List every date in the court opinion below on Larry Matney's probation that names a month, in order of appearance and with the day and year where they are given.

● **PASSAGE SHOWN**
##########

Larry Matney v. State of Arkansas , 2022 Ark. App. 404 ( 2022 )


Menu:
  •                                  Cite as 
    2022 Ark. App. 404
    ARKANSAS COURT OF APPEALS
    DIVISION IV
    No. CR-22-68
    Opinion Delivered October   19, 2022
    LARRY MATNEY                             APPEAL FROM THE POINSETT
    APPELLANT COUNTY CIRCUIT COURT
    [NO. 56CR-18-320]
    V.
    HONORABLE CINDY THYER, JUDGE
    STATE OF ARKANSAS                               AFFIRMED
    APPELLEE
    BART F. VIRDEN, Judge
    The Poinsett County Circuit Court revoked the probation of appellant Larry Matney
    after finding that he had violated the terms and conditions of his probation. He was
    sentenced to six years’ imprisonment. Matney argues on appeal that the trial court erred in
    revoking his probation because the State failed to prove that he committed fourth-degree
    sexual assault. We affirm.
    I. Background
    In November 2019, Matney pleaded guilty to first-degree criminal mischief and was
    placed on probation for a period of five years. One of the conditions of his probation was
    that he must “obey all federal and state laws.” On February 5, 2021, the State filed a petition
    to revoke and later amended the petition to allege, among other violations, that Matney had
    committed two counts of fourth-degree sexual assault on February 3, 2021.

##########

● **PROVIDED DATA**

Relaxed structures from a DFT study of a Si vacancy near the interface of SiO2 on the polar faces of 4H-SiC (model 4)

They can include metastable forms and reference structures, such as a clean host or a free molecule. Learned potentials proposed many of the starting structures, and made any amorphous part.

A periodic cell (C92H8O62Si117, charge -1, net moment 3 μB), relaxed in HSE06:
279
Lattice="11.0972 0 0 -0.4268 11.089 0 -0.2095 -0.4619 25.8273" pbc="T T T"
C 10.211 9.217 0.558
C 1.639 0.396 0.724
C 9.739 1.133 0.716
C 6.708 1.918 0.709
C 0.761 3.333 0.731
C 8.882 4.129 0.665
C 7.171 9.963 0.67
C 5.922 4.714 0.829
C 2.946 5.532 0.802
C -0.038 6.285 0.766
C 8.04 7.036 0.796
C 5.067 7.737 0.85
C 2.181 8.559 0.765
C 4.174 10.661 0.762
C 3.768 2.571 0.855
Si 6.315 0.146 1.276
Si 8.453 2.374 1.318
Si 1.679 6.791 1.329
Si 9.77 7.529 1.328
Si 0.796 9.741 1.331
Si 8.914 10.464 1.26
Si 3.34 0.836 1.402
Si 0.346 1.606 1.364
Si 2.478 3.816 1.38
Si 10.594 4.581 1.363
Si 7.627 5.314 1.399
Si 4.646 6.005 1.387
Si 6.772 8.243 1.4
Si 5.444 3.056 1.542
Si 3.831 8.967 1.541
C 8.79 10.572 3.118
C 6.335 0.126 3.21
C 0.364 1.6 3.248
C 8.471 2.363 3.227
C 1.67 6.783 3.238
C 9.735 7.39 3.177
C 0.933 9.756 3.174
C 3.35 0.852 3.287
C 2.493 3.81 3.275
C 10.611 4.554 3.254
C 7.618 5.298 3.284
C 4.658 6.013 3.284
C 6.773 8.255 3.281
C 5.478 3.059 3.372
C 3.813 8.976 3.372
Si 9.756 1.093 3.848
Si 1.624 0.348 3.879
Si 6.785 1.828 3.892
Si 3.76 2.57 3.923
Si 0.784 3.32 3.879
Si 8.906 4.072 3.882
Si 5.928 4.796 3.924
Si 2.933 5.54 3.877
Si -0.047 6.307 3.863
Si 8.072 7.043 3.888
Si 5.09 7.74 3.925
Si 2.059 8.493 3.898
Si 7.211 9.977 3.858
Si 4.219 10.723 3.904
C 9.753 1.104 5.75
C 1.647 0.365 5.767
C 6.783 1.833 5.784
C 3.778 2.575 5.797
C 0.789 3.317 5.766
C 8.909 4.057 5.773
C 5.928 4.796 5.799
C 2.933 5.538 5.765
C -0.052 6.278 5.756
C 8.054 7.017 5.776
C 5.078 7.75 5.8
C 2.077 8.496 5.78
C 7.198 9.982 5.758
C 4.222 10.72 5.788
C 10.186 9.237 5.92
Si 8.061 0.603 6.404
Si 5.073 1.347 6.415
Si 2.067 2.089 6.398
Si 10.182 2.82 6.397
Si 7.21 3.56 6.412
Si 4.213 4.304 6.396
Si 1.221 5.044 6.379
Si 9.338 5.786 6.387
Si 6.353 6.521 6.414
Si 3.36 7.264 6.396
Si 0.365 8.006 6.382
Si 8.479 8.748 6.378
Si 5.502 9.485 6.408
Si 2.504 10.224 6.394

P -6.841 6.844 4.093
P -9.594 9.592 4.097
Al -5.478 5.472 5.481
Al -8.221 8.211 5.452
Al -10.938 10.95 5.487
P -6.847 4.088 6.842
P -9.574 6.849 6.84
P -4.088 6.844 6.846
P -6.846 9.585 6.842
P -9.579 12.352 6.838
P -12.323 9.574 6.851
Co -8.25 0.095 8.198
Al -8.225 5.457 8.218
Al -10.945 8.198 8.227
Al -5.452 8.21 8.214
Al -8.225 10.969 8.213
Al -13.71 10.91 8.261
Al -10.905 13.726 8.27
P -9.515 15.121 9.53
P -9.576 4.092 9.587
P -12.328 6.846 9.597
P -6.838 6.847 9.573
P -15.083 9.538 9.56
P -9.576 9.594 9.582
P -4.097 9.588 9.598
P -12.313 12.319 9.586
P -6.841 12.341 9.577
Al -10.933 5.47 10.948
Al -13.716 8.251 10.93
Al -16.395 10.906 10.927
Al -5.478 10.955 10.95
Al -8.266 13.726 10.916
Al -10.908 16.379 10.918
Al -8.229 8.2 10.959
Al -10.947 10.943 10.975
Al -13.679 13.683 10.957
P -9.585 6.845 12.332
P -12.328 9.575 12.334
P -6.838 9.574 12.319
P -15.069 12.331 12.317
P -9.577 12.335 12.322
P -12.324 15.072 12.329
Al -10.918 8.247 13.708
Al -8.259 10.916 13.693
Al -13.682 10.954 13.684
Al -16.388 13.739 13.729
Al -10.949 13.681 13.69
Al -13.731 16.378 13.735
P -9.582 9.577 15.057
P -12.324 12.329 15.078
P -15.127 15.126 15.138
Al -10.925 10.921 16.404
Al -13.727 13.736 16.395

A periodic cell (Al26CoP27, charge -1, atomic moments summing to 2.5 μB), relaxed in r2SCAN:
54
Lattice="-8.2175 0 8.2175 0 8.2175 8.2175 -8.2175 8.2175 0" pbc="T T T"
Al -5.48 2.746 2.738
P -4.109 4.12 4.109
P -6.849 6.853 4.103
P -9.59 9.593 4.108
Al -2.737 2.745 5.479
Al -5.481 5.487 5.48
Al -8.217 8.218 5.471
P -6.846 4.112 6.846
P -9.588 6.851 6.847
P -4.105 6.852 6.848
P -12.326 9.593 6.844
P -6.848 9.592 6.848
P -9.587 12.335 6.847
Al -8.217 5.473 8.218
Al -10.963 8.218 8.218
Al -5.471 8.218 8.218
Al -13.718 10.934 8.233
Al -8.217 10.965 8.218
Al -10.941 13.712 8.236
Co -8.214 16.417 8.221
P -15.106 9.55 9.546
P -9.588 4.112 9.589
P -12.331 6.853 9.586
P -6.846 6.851 9.589
P -9.587 9.592 9.588
P -4.109 9.593 9.591
P -12.33 12.324 9.584
P -6.848 12.336 9.587
P -9.555 15.098 9.556
Al -13.716 8.242 10.936

Zr 8.083 -11.814 6.58
Zr 8.095 -8.011 6.556
Zr 11.718 -8.02 6.563
Zr 4.529 -1.021 6.572
O 2.706 -8.036 7.492
O 2.707 -4.537 7.496
O 9.906 -0.896 7.549
O 6.283 -11.723 7.589
O 9.914 -11.689 7.608
O 6.307 -8.052 7.569
O 9.901 -8.118 7.61
O 6.336 -4.52 7.558
O 9.906 -4.492 7.562
O 13.479 -4.522 7.559
O 6.324 -0.913 7.589
O 6.311 2.757 7.568
O 4.5 -9.884 8.021
O 8.146 -6.305 8.047
O 11.666 -6.309 8.047
O 8.115 0.921 8.026
O 8.106 -13.508 8.053
O 4.51 -2.708 8.052
O 8.114 -2.7 8.067
O 11.698 -2.703 8.069
O 8.091 -9.908 8.174
O 0.889 -6.274 8.179
O 4.528 -6.273 8.174
O 4.525 0.923 8.178
Zr 6.293 -13.479 9.104
Zr 2.708 -9.976 9.096
Zr 6.295 -9.925 9.109
Zr 9.908 -9.854 9.124
Zr 2.709 -6.291 9.094
Zr 6.387 -6.292 9.054
Zr 9.907 -6.311 9.147
Zr 13.429 -6.295 9.051
Zr 9.905 -2.755 9.095
Zr 6.319 -2.673 9.105
Zr 2.706 -2.608 9.123
Zr 6.321 0.887 9.112
O 2.745 -8.169 10.048
O 2.711 -4.418 10.061
O 6.484 -15.338 10.155
O 6.303 -11.707 10.167
O 9.905 -11.602 10.23
O 6.127 -8.058 10.156
O 9.907 -8.071 10.239
O 13.693 -8.054 10.161
O 6.13 -4.53 10.152
O 9.907 -4.526 10.199
O 9.906 -1.001 10.17
O 6.329 -0.896 10.167

A periodic cell (O96PtZr48, charge +2), relaxed in r2SCAN:
145
Lattice="0 -7.2017 10.4544 7.2017 -10.8025 0 7.2017 10.8025 0" pbc="T T T"
O 7.986 -6.183 0.204
O 4.415 -2.756 0.203
O 8.044 0.899 0.23
O 7.996 7.984 0.187
O 7.708 -9.92 0.313
O 4.444 -6.301 0.261
O 11.621 -2.725 0.323
O 7.98 -2.628 0.31
O 11.702 0.894 0.255
O 8.016 4.441 0.262
O 4.345 4.473 0.279
O 4.168 0.901 0.556
Zr 7.969 -7.965 1.126
Zr 0.718 -1.049 1.15
Zr 4.527 -4.55 1.304
Zr 11.685 -4.514 1.312
Zr 8.092 -4.425 1.321
Zr 4.615 -1.087 1.269
Zr 11.689 -0.916 1.306
Zr 8.197 2.673 1.307
Zr 11.734 2.69 1.295
Zr 8.105 6.23 1.332
Zr 8.133 -0.864 1.358
Zr 4.68 2.814 1.439
Pt 2.597 0.808 1.86
O 9.827 -7.992 2.127
O 2.647 -1.185 2.085
O 2.738 -4.434 2.325
O 9.943 2.725 2.349
O 6.27 6.236 2.349
O 6.321 -8.171 2.353
O 6.299 -4.453 2.36
O 9.884 -4.48 2.382
O 9.909 -0.891 2.385
O 13.481 -0.88 2.367
O 6.292 -0.776 2.373
O 6.455 2.852 2.396
O 8.091 -6.277 2.842
O 0.854 -2.754 2.834
O 4.553 -6.293 2.872
O 11.71 -2.693 2.895
O 4.543 -2.625 2.872
O 8.1 -2.638 2.901
O 8.154 0.938 2.854
O 11.718 0.905 2.869
O 4.485 4.458 2.912
O 8.184 4.603 2.893
O 8.277 -10.016 3.118
O 4.602 1.34 3.211
Zr 6.305 -9.888 3.899
Zr 2.754 -6.288 3.922
Zr 9.864 -6.188 3.919
Zr 2.671 -2.736 3.875
Zr 13.503 -2.66 3.927
Zr 9.913 -2.643 3.93
Zr 9.943 0.933 3.931
Zr 6.351 4.551 3.948
Zr 6.339 -6.286 3.955
Zr 6.303 -2.675 3.974
Zr 6.405 0.948 3.985
Zr 2.844 0.979 4.397
O 2.787 -4.489 4.925
O 9.971 2.724 4.94
O 6.39 -11.667 4.977
O 6.413 -8.117 4.958
O 6.358 -4.48 4.968
O 9.912 -4.452 4.98
O 13.565 -4.439 4.968
O 2.838 -0.957 4.961
O 9.94 -0.858 4.982
O 6.309 -0.848 5.001
O 6.343 2.748 5.032
O 9.94 -7.931 5.064
O 4.572 -9.882 5.453
O 4.583 -6.302 5.519
O 8.105 -6.248 5.482
O 11.794 -6.214 5.498
O 0.978 -2.681 5.45
O 4.607 -2.717 5.513
O 8.123 -2.653 5.503
O 11.734 -2.653 5.487
O 8.145 0.938 5.472
O 8.137 4.533 5.475
O 8.27 -9.879 5.662
O 4.489 0.94 5.72
Zr 4.505 -8.106 6.53
Zr 0.884 -4.472 6.52
Zr 4.518 -4.491 6.535
Zr 8.123 -4.443 6.535
Zr 11.719 -4.439 6.545
Zr 8.094 -0.851 6.536
Zr 11.688 -0.863 6.533
Zr 8.068 2.747 6.54
Zr 8.09 -11.731 6.566
Zr 8.127 -8.033 6.575
Zr 11.735 -7.957 6.592
Zr 4.509 -0.951 6.604
O 2.704 -8.048 7.497
O 2.707 -4.513 7.498
O 6.291 -11.661 7.585
O 9.889 -11.726 7.597
O 6.319 -8.052 7.582
O 9.933 -8.113 7.643
O 6.327 -4.525 7.606
O 9.92 -4.466 7.579
O 13.499 -4.486 7.58
O 6.325 -0.944 7.613
O 9.894 -0.883 7.573
O 6.295 2.725 7.63
O 8.07 -13.485 8.054
O 4.478 -9.865 8.065
O 0.863 -6.297 8.076
O 8.154 -6.297 8.078
O 11.682 -6.283 8.1
O 4.49 -2.719 8.119
O 8.092 -2.724 8.12
O 11.687 -2.654 8.088
O 8.076 0.905 8.051
O 8.086 -9.882 8.184
O 4.511 -6.287 8.204
O 4.49 0.812 8.203
Zr 6.281 -13.439 9.113
Zr 2.663 -9.944 9.11
Zr 6.283 -9.889 9.127
Zr 2.668 -6.307 9.054
Zr 6.386 -6.295 9.08
Zr 2.669 -2.68 9.139
Zr 9.899 -2.716 9.137
Zr 6.289 0.806 9.135
Zr 9.906 -9.895 9.173
Zr 9.935 -6.324 9.169
Zr 13.5 -6.316 9.164
Zr 6.296 -2.748 9.158
O 2.475 -8.114 10.031
O 2.347 -4.516 10.008
O 6.218 -15.226 10.158
O 6.221 -11.662 10.184
O 9.808 -11.684 10.212
O 13.406 -8.199 10.182
O 9.874 -8.091 10.249
O 6.112 -8.048 10.182
O 6.12 -4.574 10.238
O 9.885 -4.517 10.198
O 6.185 -0.975 10.205
O 9.813 -0.935 10.176

A periodic cell (O96PtZr48), relaxed in r2SCAN:
145
Lattice="0 -7.2017 10.4544 7.2017 -10.8025 0 7.2017 10.8025 0" pbc="T T T"
O 8.222 8.168 0.246
O 8.233 -6.358 0.272
O 4.483 -6.289 0.262
O 4.655 -2.821 0.266
O 8.119 -2.693 0.306
O 11.674 -2.699 0.311
O 8.109 0.903 0.274
O 11.696 0.906 0.273
O 8.102 4.5 0.269
O 4.674 4.621 0.298
O 4.512 0.906 0.433
O 7.56 -9.895 0.625
Pt 2.336 0.891 0.699
Zr 8.092 -4.504 1.301
Zr 4.501 -1.024 1.28
Zr 8.072 -0.898 1.327
Zr 11.644 -0.887 1.309
Zr 8.065 2.709 1.311
Zr 11.657 2.712 1.302
Zr 4.495 2.825 1.294
Zr 8.084 6.311 1.277
Zr 4.485 -4.543 1.351
Zr 11.683 -4.454 1.373
Zr 7.973 -7.957 1.489
Zr 0.749 -1.037 1.479
O 6.305 -4.554 2.349
O 2.667 -4.468 2.324
O 2.694 -1.192 2.307
O 9.868 2.701 2.311
O 9.904 -7.881 2.394
O 9.874 -4.544 2.379
O 6.286 -0.913 2.367
O 9.873 -0.902 2.366
O 6.277 2.697 2.363
O 6.305 6.326 2.353
O 6.2 -8.075 2.462
O 13.381 -0.925 2.469
O 4.453 -6.28 2.863
O 8.047 -6.301 2.937
O 4.535 -2.764 2.885
O 0.818 -2.707 2.912
O 8.089 -2.716 2.888
O 11.656 -2.744 2.921
O 8.063 0.901 2.873
O 11.668 0.912 2.868
O 8.079 4.509 2.866
O 4.527 4.552 2.922
O 4.431 0.869 2.964
O 8.109 -9.936 3.053
Zr 2.667 -6.289 3.915
Zr 6.232 -6.282 3.946
Zr 9.904 -6.28 3.938
Zr 2.695 -2.687 3.904
Zr 6.295 -2.667 3.921
Zr 9.865 -2.688 3.945
Zr 6.25 0.909 3.915
Zr 9.864 0.906 3.899
Zr 6.312 4.512 3.934
Zr 6.242 -9.909 3.96
Zr 13.44 -2.696 3.98
Zr 2.702 0.941 4.037
O 2.706 -4.499 4.899
O 9.894 2.698 4.883
O 6.324 -11.694 5.018
O 6.318 -8.094 5.008
O 9.897 -8.071 5.021
O 6.291 -4.475 4.97
O 9.906 -4.467 4.992
O 13.515 -4.505 4.99
O 2.699 -0.886 4.972
O 6.289 -0.883 4.967
O 9.922 -0.89 4.97
O 6.314 2.709 4.972
O 4.519 -6.295 5.445
O 4.529 -9.901 5.468
O 8.099 -6.274 5.527
O 11.692 -6.288 5.522
O 0.916 -2.689 5.496
O 4.493 -2.671 5.47
O 8.104 -2.677 5.495
O 11.734 -2.696 5.517
O 8.107 0.9 5.474
O 8.112 4.51 5.507
O 8.124 -9.882 5.596
O 4.501 0.93 5.556
Zr 4.61 -8.105 6.494
Zr 0.89 -4.473 6.512
Zr 4.597 -4.469 6.474
Zr 8.138 -4.472 6.541
Zr 8.133 -0.888 6.536
Zr 11.741 -0.882 6.55
Zr 8.088 2.686 6.493
Zr 8.132 -11.692 6.557
Zr 8.129 -8.078 6.569
Zr 11.714 -8.074 6.581
Zr 11.714 -4.492 6.559
Zr 4.53 -0.899 6.55
O 2.747 -7.988 7.402
O 2.752 -4.56 7.423
O 6.335 -11.717 7.597
O 9.934 -11.688 7.591
O 6.353 -8.175 7.611
O 9.917 -8.082 7.623
O 9.916 -4.492 7.595
O 13.512 -4.489 7.593
O 6.358 -4.379 7.572
O 9.929 -0.876 7.568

##########

● **OUTPUT FOR THIS EXERCISE**
The dates are October 19, 2022; November 2019; February 5, 2021; and February 3, 2021.